Hacker News new | ask | show | jobs
by angio 1251 days ago
The title mentions writing tests as if they are repl sessions because you're supposed to iterate until you have the correct result.
1 comments

How do you know if you have the right result though? You might know if you have a plausible result. Like if it output -1 then you know something is wrong I guess.

There's a much higher chance of detecting bugs that give plausible output if you aren't given the opportunity to say "eh looks plausible I won't bother double checking it".

Any programmer dumb enough to just blindly accept that their program is correct is also a dumb enough programmer not to have begun writing a test in the first place. If this gets the friction of writing a test at all so close to zero that these programmers start writing tests (albeit sometimes blindly accepting the output), then it's better than just trying their program on some inputs and calling it a day. It writes down the current output of the program. That's a big step up already. Now people evaluating the code can read some of its outputs without downloading anything.

I personally already use a similar cycle to expect-test when I write tests. A great place to start when writing test assertions is the debug output, just like this thing uses. Then you convert the output into assertions after you have thought through which parts are right or wrong. Just like you can do with expect-test, but without the automation. If you don't know whether the output is right or not, just add an assert(false, "hmm, not sure about this") aka todo!() and voilà, your test fails and future you can be prompted to check over it again.

Sometimes the output is obviously wrong, but you still don't know what the right output is. (At this point you know you're doing useful work!) The remedy is the same. Just make the test fail somehow.

> Any programmer dumb enough to just blindly accept that their program is correct is also a dumb enough programmer not to have begun writing a test in the first place.

Then what's the point of this methodology? It requires you to write tests and also blindly accept that your program is correct.

Maybe they should just rename it to "plausibility tests" or similar because that's what they're really testing. And while that does have some value, I think most of the value is negated by the fact that it sounds like they are properly vetted tests which they are not.

So a more appropriate name would help a lot. I still think it's a bad idea though.

> It requires you to write tests and also blindly accept that your program is correct.

No. You can say no. Just don’t accept it. You’re a human and it asks. Even if you do accept it you can modify it because you have eyes and a keyboard and it’s written right there where you wrote your test.

See https://github.com/rust-analyzer/expect-test for a demo gif of the rust version.

> No. You can say no. Just don’t accept it.

Yes you can except...

> You’re a human

Precisely. You're a human. Humans are lazy and bad at manually checking things are correct, especially if there's an "eh it's probably fine" option.

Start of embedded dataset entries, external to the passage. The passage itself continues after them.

Relaxed structures from a DFT study of Ti on Ce's site in CeO2 (Fm-3m)

They can include metastable forms and reference structures, such as a clean host or a free molecule. Learned potentials proposed many of the starting structures, and made any amorphous part.

A periodic cell (Ce19O40Ti, charge +1, net moment 1 μB), relaxed in DD-RSH-CAM:
60
Lattice="-2.7188 5.4377 8.1565 8.1565 5.4377 2.7188 -8.1565 5.4377 -2.7188" pbc="T T T"
O -4.3 3.974 -1.294
O -6.534 7.061 -1.108
Ce -2.744 2.712 0.009
Ce 0.011 5.405 0.019
Ce -2.659 8.133 0.037
Ce -5.385 5.513 0.074
O 0.834 9.932 0.986
O -1.324 3.89 1.337
O -4.075 6.851 1.336
O -4.084 9.579 1.348
O -4.047 4.13 1.443
O 1.397 4.266 1.391
O -1.353 6.61 1.419
O 4.075 6.673 1.396
O 1.353 7.013 1.357
O -6.786 6.682 1.485
O -1.416 9.296 1.519
Ce 0.064 2.711 2.723
Ce 2.756 5.447 2.746
Ce -5.397 8.139 2.744
Ce -2.681 10.8 2.721
Ce -2.7 5.365 2.754
Ce -0.041 8.074 2.796
O -9.247 9.162 3.847
O 6.951 6.581 3.852
O 1.409 9.403 3.927
O -1.35 4.135 4.013
O -1.379 12.279 3.975
O 1.348 3.967 4.12
O -4.042 6.678 4.055
O 1.442 6.681 4.102
O 4.181 6.861 4.117
O -3.97 9.397 4.061
O -6.656 9.557 4.112
O -4.138 12.113 4.085
O -1.295 6.839 4.213
O -1.314 9.553 4.164
Ce 2.734 8.113 5.45
Ce 0.036 10.8 5.431
Ce -5.431 10.882 5.439
Ce -2.638 13.541 5.417
Ce 0.028 5.327 5.474
Ce -2.717 8.13 5.463
O 1.392 9.553 6.722
O 1.235 6.83 6.809
O -4.142 6.896 6.755
O -4.146 9.625 6.801
O -1.316 11.97 6.776
O -6.659 12.118 6.813
O -3.983 12.402 6.843
O -1.376 9.252 6.863
O 4.088 9.384 6.905
O 1.414 12.269 6.872
O -1.616 6.444 7.034
Ti -3.018 5.653 7.93
Ce 0.044 13.495 8.098
Ce 0.038 8.125 8.231
Ce 2.743 10.847 8.154
O 1.463 9.391 9.477
O 4.241 9.778 9.678

A periodic cell (Ce19O40Ti, charge +1, atomic moments summing to 0.9 μB), relaxed in r2SCAN:
60
Lattice="-2.7188 5.4377 8.1565 8.1565 5.4377 2.7188 -8.1565 5.4377 -2.7188" pbc="T T T"
O -4.254 4.045 -1.339
O -6.603 6.974 -1.176
Ce -2.731 2.709 -0.008
Ce 0.007 5.403 0.016
Ce -5.423 5.488 0.037
Ce -2.661 8.127 0.023
O 0.881 9.823 1.063
O -1.339 3.969 1.343
O -4.065 4.078 1.399
O 1.399 4.177 1.367
O -6.786 6.735 1.439
O -1.349 6.705 1.413
O -4.052 6.8 1.368
O 4.08 6.755 1.368
O 1.368 6.909 1.379
O -1.305 9.416 1.428
O -4.004 9.519 1.366
Ce 0.063 2.692 2.711
Ce -2.705 5.371 2.741
Ce 2.759 5.438 2.736
Ce -5.398 8.135 2.741
Ce -2.675 10.834 2.74
Ce -0.016 8.079 2.783
O 6.98 6.61 3.891
O -9.319 9.261 3.9
O -1.335 4.059 4.025
O 1.385 9.448 3.988
O -1.345 12.211 4.016
O 1.407 4.023 4.085
O -4.053 6.744 4.085
O 1.404 6.733 4.102
O 4.162 6.803 4.102
O -6.707 9.503 4.105
O -4.028 9.475 4.094
O -1.343 9.48 4.117
O -4.085 12.182 4.084
O -1.337 6.766 4.192
Ce 0.018 10.806 5.44
Ce -5.433 10.868 5.442
Ce -2.658 13.555 5.434
Ce 0.018 5.346 5.468
Ce -2.738 8.117 5.477
Ce 2.732 8.123 5.454
O -4.12 6.822 6.792
O 1.288 6.782 6.815
O -1.365 9.351 6.826
O -4.135 9.546 6.807
O 1.373 9.496 6.776
O -1.349 12.069 6.789
O -6.702 12.195 6.816
O 1.377 12.209 6.822
O -4.031 12.303 6.82
O 4.087 9.452 6.873
O -1.578 6.501 7.04
Ti -2.935 5.579 8.01
Ce 0.007 13.531 8.098
Ce 0.019 8.12 8.212
Ce 2.739 10.859 8.171
O 1.446 9.464 9.524
O 4.28 9.71 9.681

This is extremely well studied: https://en.wikipedia.org/wiki/Vigilance_(psychology)

As I said before, it's probably better than nothing in that it will help you detect obviously implausible results. But it really needs to be labelled as such otherwise people will assume that these are properly curated "golden" tests.

Of course. The reason expect-testing is good is that you need significantly less vigilance writing/maintaining the tests than when you do them with assertions for everything you care about, in exchange for slightly more vigilance required on the actual output of your programs. Yes you need to pay attention to the output, but your attention can now more focused instead of split between that job and the job of writing the test. It's possible to make mistakes when writing out your assertions, they are just generally more invisible and pernicious. Testing code is code like any other, and mistakes look like forgetting to test things, erroneous refactoring of the test or the code, mistakes copying tests around, mistakes writing out extrapolations, mistakes from sheer fatigue at the heft of the testing code you're trying to maintain. Further, the kind of vigilance required for expect-test is mostly not "Tesla kinda driving itself but driver is meant to watch the road". You are not checked out completely and talking to the other passengers or reading a book, but somehow legally responsible for taking control at any moment. You have your hands on the wheel and the car is offering turn-by-turn GPS directions.

Expect-testing is a good tradeoff in the short term (time to create tests) and in the long term (quality and size of test suites produced). The evidence for that is that there are pieces of software that need so many tests for their range of functionality, that you cannot test them any other way than in this style. I am talking about testing orders of magnitude more stuff than you could do manually. A great example is the Rust compiler UI test suite (https://github.com/rust-lang/rust/tree/master/tests/ui). It doesn't have to be that your tests have large amounts of noise, like compiler UI tests do. You can make focused and noise-free tests using this method, as the original post examined. The main thing is that writing the tests faster results in bigger test suites and more opportunity to look at the same code on different inputs. I would rather have two dozen tests that required me to look at their output, than three tests that made me think thoroughly about every single assertion. It's just a better use of your time. The rewards are compounded by the massively reduced cost of maintaining the test suite. The tests update themselves when the code does.

Overall, yes you have identified the negative part of the tradeoff. But you seem to have missed every single one of the benefits.

It's a repl, so you build the final output incrementally. Testing becomes part of the development workflow like you would do in languages that rely on the repl like lisps.

For example, you start with the inputs and you apply the first layer of transformations, then check what it does makes sense. Then maybe you refactor it out in its own function and add the generated test for it. Then you move on the next step and so on until you have the final result.